Return of the Death Penalty Debate
Posted March 7, 2011on:
The Connecticut General Assembly’s Judiciary Committee is holding hearings about the death penalty again today. I’ve said a lot about this in the past, and I think a lot of the arguments are so well-worn by this point that the testimony could really be a series of references to testimonies past: “I’d like to take a moment if I may to replay for you a montage I’ve made of the remarks I’ve given on this subject over the past ten years. It’s twenty minutes long. Can we get the lights?”
There’s a central question everyone’s trying to get at with death penalty debates, though I don’t think we ever quite get there. It seems to me like we’re all trying to figure out just who justice is for, and what it’s about. Is it for the victims or their families?
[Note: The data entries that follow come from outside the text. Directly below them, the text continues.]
Relaxed structures: PbRuO4

Hydrostatic pressure was applied to PbRuO4. The atoms and the lattice relaxed at each pressure.

PbRuO4 (Cmmm), spin-polarized, unstable to distortion according to a learned potential, relaxed in PBE (VASP):
{"group": "Cmmm", "cell": {"a": 6.873, "b": 6.926, "c": 3.276}, "sites": [["O", "4h", 0.2134, 0, 0.5], ["O", "4i", 0, 0.3289, 0], ["Pb", "2a", 0, 0, 0], ["Ru", "2c", 0, 0.5, 0.5]]}

PbRuO4 (Cmmm), at 4 GPa, spin-polarized, relaxed in PBE (VASP):
{"group": "Cmmm", "cell": {"a": 6.799, "b": 6.813, "c": 3.27}, "sites": [["O", "4h", 0.2124, 0, 0.5], ["O", "4i", 0, 0.3273, 0], ["Pb", "2a", 0, 0, 0], ["Ru", "2c", 0, 0.5, 0.5]]}

PbRuO4 (Cmmm), at 8 GPa, spin-polarized, relaxed in PBE (VASP):
{"group": "Cmmm", "cell": {"a": 6.721, "b": 6.734, "c": 3.264}, "sites": [["O", "4g", 0.1739, 0.5, 0], ["O", "4j", 0, 0.2116, 0.5], ["Pb", "2a", 0, 0, 0], ["Ru", "2c", 0, 0.5, 0.5]]}

PbRuO4 (Cmmm), at 12 GPa, spin-polarized, relaxed in PBE (VASP):
{"group": "Cmmm", "cell": {"a": 6.648, "b": 6.678, "c": 3.256}, "sites": [["O", "4g", 0.1746, 0.5, 0], ["O", "4j", 0, 0.2109, 0.5], ["Pb", "2a", 0, 0, 0], ["Ru", "2c", 0, 0.5, 0.5]]}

The accused? Are we about revenge? Rehabilitation? Bettering society in some way? Keeping society safe? The death penalty debate crystalizes these issues in a way that few other policy discussions do. It holds a mirror up to our society, and forces us to very closely examine one of its foundations.
I personally believe that there’s little to be gained and much to lose when when the state takes a life, but many people believe that death is the ultimate justice for victims and their families. I respect that point of view, because both come from that place in the human soul that demands justice when someone is wronged.
There are a lot of pieces of our justice system which could do with a good, long and very public examination. Our casual acceptance of abuse in prisons, for one. What happens to ex-offenders when they leave the system is another. The death penalty is not a bad place to start, though, because the answers we find here could become a lens through which to see these other, larger and more entrenched problems.